One thing is clear: The publicity campaign catapulted Graham into a new realm of fame. “It was an enormous boost,” said Balmer, “if for no other reason than it gave credibility, which brought in money to the ministry.”
It also brought multitudes to the Canvas Cathedral. Attendance spiked to 6,000 a night, with hundreds more thronged outside the tent.
As organizers extended the crusade to accommodate the growing crowds, a sign hoisted on the marquee proclaimed, “Something’s Happening Inside, CONTINUING Another Week.”
But even Graham didn’t quite know what that “something” was.
“You better get back out here real fast,” he told a friend in Chicago, “because something has broken out that is way beyond me.”
In the crusade’s eighth “sin-smashing” week, Graham ran out of sermons and had to ask friends for suggestions. In an inspired bit of borrowing, one night he preached 18th century evangelist Jonathan Edward’s famous sermon, “Sinners in the Hand of an Angry God,” nearly word for word.
By the time the crusade ended on November 20, 1949, 350,000 people had heard Graham preach at the Canvas Cathedral and 3,000 had heeded the call to devote their lives to Christ, according to the Billy Graham Evangelistic Association. Untold millions read and heard about the crusade, making Graham a lifelong believer in the power of the press.

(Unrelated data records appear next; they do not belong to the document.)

Machine-learning estimates for real and hypothetical materials (not calculations)

We ran ML-r²SCAN+rVV10 on Ba₃TeS₃O₁₂ in Pmna, #53 and found that its predicted minimum direct band gap is 4.30 eV. We ran ML-r²SCANh on tantalum manganese oxide (Ta₂Mn₄O₉) in Cm, #8 and found that its predicted minimum direct band gap is 3.39 eV. When C₁₂H₁₀Br₂FeTa₂O₆ in P1, #1 is calculated with ML-r²SCAN+rVV10, the predicted minimum direct band gap is 2.66 eV. We ran ML-r2SCAN on indium hafnium oxide (In₂HfO₅) in P2₁/c, #14 and found that its predicted minimum direct band gap is 2.40 eV. When FeBiSOF₂ in C2/c, #15 is calculated with ML-r²SCAN+U, the predicted minimum direct band gap is 1.42 eV. We ran ML-r²SCAN+U+rVV10 on C₈H₁₆Al₃Br₆O₁₆ in P1̄, #2 and found that its predicted minimum direct band gap is 2.34 eV. When zinc gallium titanium phosphide (ZnGa₂TiP₄) in Pc, #7 is calculated with ML-r2SCAN, the predicted minimum direct band gap is 1.14 eV. When ZrMoSe5 in P-1 is calculated with ML-r²SCAN+rVV10, the predicted minimum direct band gap is 0.61 eV.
Task: estimate the ML-DFT-r2SCAN result for the (110) surface plane of orthorhombic PrPt [Cmcm].
Answer: work function 2.9 eV

Task: estimate the ML-DFT-r2SCAN result for orthorhombic Sr₄ZnAl₃ [Pmm2].
Answer: plasma frequency 2.9 eV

# Machine-learning estimates (not calculations)

## InGaAs (In fraction 0.5)/In$_{0.0625}$Ga$_{0.9375}$P$_{0.25}$Sb$_{0.75}$ heterojunction on a (001) InP substrate
ML-HSE06 + SOC results
remark: this method failed a lab check
CBO (In$_{0.0625}$Ga$_{0.9375}$P$_{0.25}$Sb$_{0.75}$ relative to In$_{0.5}$Ga$_{0.5}$As): 0.68 eV

## CdS/CdMgSe (Cd fraction 0.125) heterojunction on a (001) Zn$_{0.625}$Cd$_{0.375}$Se substrate
ML-HSE06 + SOC results
remark: this method failed a lab check
CBO (Cd$_{0.125}$Mg$_{0.875}$Se relative to CdS): 1.01 eV

## In$_{0.25}$Ga$_{0.75}$As$_{0.75}$Sb$_{0.25}$/InGaSb (In fraction 0.0625) heterojunction on a (001) InP substrate
ML-HSE06 + SOC results
remark: this method failed a lab check
CBO (In$_{0.0625}$Ga$_{0.9375}$Sb relative to In$_{0.25}$Ga$_{0.75}$As$_{0.75}$Sb$_{0.25}$): 0.63 eV

## InAs/Al$_{0.8125}$Ga$_{0.1875}$As$_{0.6875}$Sb$_{0.3125}$ heterojunction on a (110) GaSb substrate
ML-HSE06 + SOC results
remark: this method failed a lab check
CBO (Al$_{0.8125}$Ga$_{0.1875}$As$_{0.6875}$Sb$_{0.3125}$ relative to InAs): 0.94 eV

## SiGe (Ge fraction 0.71875)/SiGe (Ge fraction 0.1875) heterojunction on a (110) Si substrate
ML-HSE06 + SOC results
remark: this method failed a lab check
CBO (Si$_{0.8125}$Ge$_{0.1875}$ relative to Si$_{0.28125}$Ge$_{0.71875}$): -0.08 eV

## AlAsP (P fraction 0.3125)/AlGaP (Al fraction 0.625) heterojunction on a (001) InP substrate
ML-HSE06 + SOC results
remark: this method failed a lab check
CBO (Al$_{0.625}$Ga$_{0.375}$P relative to AlAs$_{0.6875}$P$_{0.3125}$): -0.11 eV

## SiGe (Ge fraction 0.875)/SiGe (Ge fraction 0.84375) heterojunction on a (001) Si$_{0.03}$Ge$_{0.97}$ substrate
ML-HSE06 + SOC results
remark: this method failed a lab check
CBO (Si$_{0.15625}$Ge$_{0.84375}$ relative to Si$_{0.125}$Ge$_{0.875}$): 0.00 eV

## ZnSeTe (Te fraction 0.25)/AlGaAs (Al fraction 0.75) heterojunction on a (110) Ge substrate
ML-HSE06 + SOC results
remark: this method failed a lab check
CBO (Al$_{0.75}$Ga$_{0.25}$As relative to ZnSe$_{0.75}$Te$_{0.25}$): 0.16 eV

Task: estimate the ML-DFT-r2SCAN result for Ca2AsN3 [Cmce].
Answer: r2SCAN electronic dielectric constant 5.07

Task: estimate the ML-r²SCAN+rVV10 and PBEsol result for monoclinic CdAl₂I₈ [C2/m].
Answer: optical dielectric constant 4.27

Q: What does ML-DFT-HSE06 give for monoclinic Ba₂LaNpO₆ [P2₁/c]?
A: The optical dielectric constant is 3.91.

Q: What does ML-DFT-HSE06 give for rhombohedral SrGa₂Al₂O₇ [R32]?
A: The optical dielectric constant is 2.65.

Q: What does ML-DFT-HSE06 give for monoclinic Mg₂ZnTe₃ [Cc]?
A: The optical dielectric constant is 5.68.

Task: estimate the ML-r²SCANh result for monoclinic GaNb₃O₉ [C2/c].
Answer: optical dielectric constant 3.19

Task: estimate the ML-DFT-r2SCAN result for triclinic C₁₆H₁₄O₇ [P-1].
Answer: r2SCAN electronic dielectric constant 2.96

Task: estimate the ML-DFT-HSE06 result for Sn6PoPb3Br6O8 [P1].
Answer: optical dielectric constant 5.41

Estimates, from a fitted model

# ML-estimated band gap E_g [electron volts]; ML-estimated formation energy [eV per atom]; ML-estimated atomic volume [Å³]; ML-estimated high-frequency dielectric constant
Mo0.34W0.66S2 | 2.04 -0.9 17.8 11.5
Ca0.04Sr1.96TiO4 | 3.49 -3.4 13.6 4.45
K1.884Ni0.023Sn0.0154O (No. 225) | 2.01 -1.3 23 2.80
Ba3Na2Zn3Bi2Se10 | 1.55 -1.2 28 7.1
RbYbTl2SiS5 | 2.21 -1.2 26 5.4
GaSbO3 | 3.49 -1.8 14.7 4.12
ZnCu2Si0.78Sn0.22S4 | 2.49 -0.68 18.6 6.2
Sn2InKO6 (No. 166) | 3.43 -2.0 14.3 3.38
C0.99N0.01 | 4.60 -0.02 6.1 5.7
GdB0.05Cr0.95O3 | 3.23 -3.2 11.1 5.0
Ge4P2Pt3Se18 | 1.33 -0.31 25 9.5
YbSiF7 | 5.75 -3.8 12.8 1.91
I-4 Cu1.3Ag0.7CdSnSe4 | 0.89 -0.42 25 8.9
OSb2Se3.96S0.04 | 1.43 -0.38 26 9.2
Nb0.3Sb0.7O2 (No. 88) | 2.75 -2.0 13.6 5.5
Cs2In3AgSe6 | 1.79 -0.9 33 5.2
Zn1.6Mg0.4SiO4 | 5.66 -2.6 12.4 2.69
Ba2P2ZnO8 | 6.20 -3.0 14.9 2.79
PPtSe6 | 1.38 -0.20 26 9.4
CH6NSnCl2.25Br0.75 (No. 221) | 3.08 -0.51 15.2 3.23
Sm2PdO4 | 1.22 -2.9 13.8 5.8
Ag3DyNa2Te4 | 1.19 -0.79 28 8.1
CuMg0.95Mn0.05O2 | 1.85 -1.9 9.8 5.5
Cs0.08PN0.92F2 | 7.58 -2.0 15.0 2.09
InSb0.21As0.79 | 0.21 -0.25 29 12.9
GaSb0.01P0.99 | 2.21 -0.51 20 9.2
KSbAs2S6 | 2.08 -0.43 25 6.5
Mg4Al4GeSe12 | 2.63 -1.1 24 5.4
Sr0.04Ba0.96BiO5N | 3.13 -1.5 15.9 3.50
CdS0.9Se0.1 | 2.27 -0.77 25 5.4
InK2As2 | 1.08 -0.53 32 6.9
MoAl2CoO7 | 2.42 -2.5 11.7 3.54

Output of a DFT surrogate for known or invented materials:

compound, functional, remark, work of separation [J/m^2]
hexagonal Mg (0001)/cubic Mo3Al2C (100) stack, ML-r²SCAN+rVV10, this method failed a lab check, 2.4
orthorhombic Cd2GeAs4 (001)/monoclinic TaON (11-1) stack, ML-r²SCAN+rVV10, this method failed a lab check, 0.6
"P213 PtAl(110) on R-3m Bi3Se4(0001), fit 2", ML-r²SCAN+rVV10, this method failed a lab check, 1.3
Fm-3m Na2Se(111) on R-3c IrF3(0001), ML-r²SCAN+rVV10, this method failed a lab check, 2.0
tetragonal Dy2O2Te (101)/trigonal La2O3 (0001) stack, ML-r²SCAN+rVV10, this method failed a lab check, 1.1
"cubic GeTe (111)/cubic Cu (110) stack, lattice match 2", ML-r²SCAN+rVV10, this method failed a lab check, 1.8
tetragonal Sn (110)/tetragonal CdSiAs2 (110) stack, ML-r²SCAN+rVV10, this method failed a lab check, 0.9
tetragonal NdOCl (001)/cubic Au (111) stack, ML-r²SCAN+rVV10, this method failed a lab check, 0.5
cubic Li (100)/cubic YH2 (111) stack, ML-r²SCAN+rVV10, this method failed a lab check, 0.9
hexagonal Nb2AlC (0001)/cubic FeRh (100) stack, ML-r²SCAN+rVV10, this method failed a lab check, 5.1
cubic LaN (100)/rhombohedral Sb2Te2Se (0001) stack, ML-r²SCAN+rVV10, this method failed a lab check, 0.5
cubic CdSe (110)/rhombohedral BaSiF6 (11-20) stack, ML-r²SCAN+rVV10, this method failed a lab check, 0.3
Fm-3m K2O(111) on F-43m InP(111)B, ML-r²SCAN+rVV10, this method failed a lab check, 1.1
"orthorhombic AgCd2GaS4 (010)/hexagonal NdGa2 (10-11) stack, lattice match 2", ML-r²SCAN+rVV10, this method failed a lab check, 1.3
cubic Ta (111)/monoclinic Ta2O5 (110) stack, ML-r²SCAN+rVV10, this method failed a lab check, 2.4
P4/nmm ZrSiSe(001) on Fm-3m Li3Sb(100), ML-r²SCAN+rVV10, this method failed a lab check, 0.7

# ML estimates for possibly hypothetical materials

Calculations on In2MoO5 (space group P2/c) with ML-DFT (r2SCAN) yield an estimated band gap of 0.2 eV.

# Machine-learning estimates for materials that may not exist (not simulated directly)

Formula; Symmetry; Method; ε_2^inter(1 eV)
Cu4Ga2ScTi; P4/mmm, no. 123; ML-r²SCAN; 24.6
AuPtY2; Pmc21, no. 26; ML-r²SCAN; 38.9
Properties predicted by machine learning (not simulated directly)

Si2BiRh3Se11 (space group P-3m1) / ML-DFT (r2SCAN) / electronic density of states N(E_F) with SO coupling 0.401 per eV per atom
Sc₂MgV (space group No. 123) / ML-DFT (r2SCAN) / max. atomic-sphere spin moment m_s 2.49 μB
Y₃I₂S (space group No. 194) / ML-DFT (r2SCAN) / ω_p,max 2.57 eV
AcReCdH₆ (space group No. 216) / ML-r2SCAN + spin-orbit coupling / conduction-band spin splitting Δ_c 2.6 meV
Mg₅Pt₂(101̄1) surface (space group No. 194) / ML-DFT (r2SCAN) / half the trace of the surface stress tensor (tensile positive) 0.93 N/m
Na₂AlSbTe₄ (space group No. 82) / ML-r2SCAN+rVV10 / energy of formation including the spin-orbit interaction -0.60 eV per atom
TiAl₂ (space group No. 65), neutral Al-site vacancy, in the aluminum-rich limit / ML-DFT (r2SCAN) / unrelaxed E_form 2.23 eV
BaZn₂As₂O₈ (space group No. 148) / ML-r2SCAN shifted to the HSE06 gap / refractive index in the long-wavelength limit 1.79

To commemorate the crusade, Graham’s association keeps a mural-sized photograph of the Canvas Cathedral at its headquarters in Charlotte, North Carolina. “They regard that crusade as the changing of the water into wine,” said Martin.
It’s hard to overstate the effects of the crusade — and its media coverage — on Graham’s ministry.
“I don’t think there’s any question that it’s what thrust him into the national consciousness,” said Martin.
Consider the following example: In 1948, the year before the Los Angeles crusade, 65,000 people came to hear Graham preach. In 1950, that number rose to 1.8 million, and continued to crest for decades.
As for Charles Templeton, unlike his friend, he attended Princeton Theological Seminary. He later left the ministry and gained prominence as a journalist in Canada. But he lost his Christian faith, saying he couldn’t believe the Bible anymore. He died an agnostic.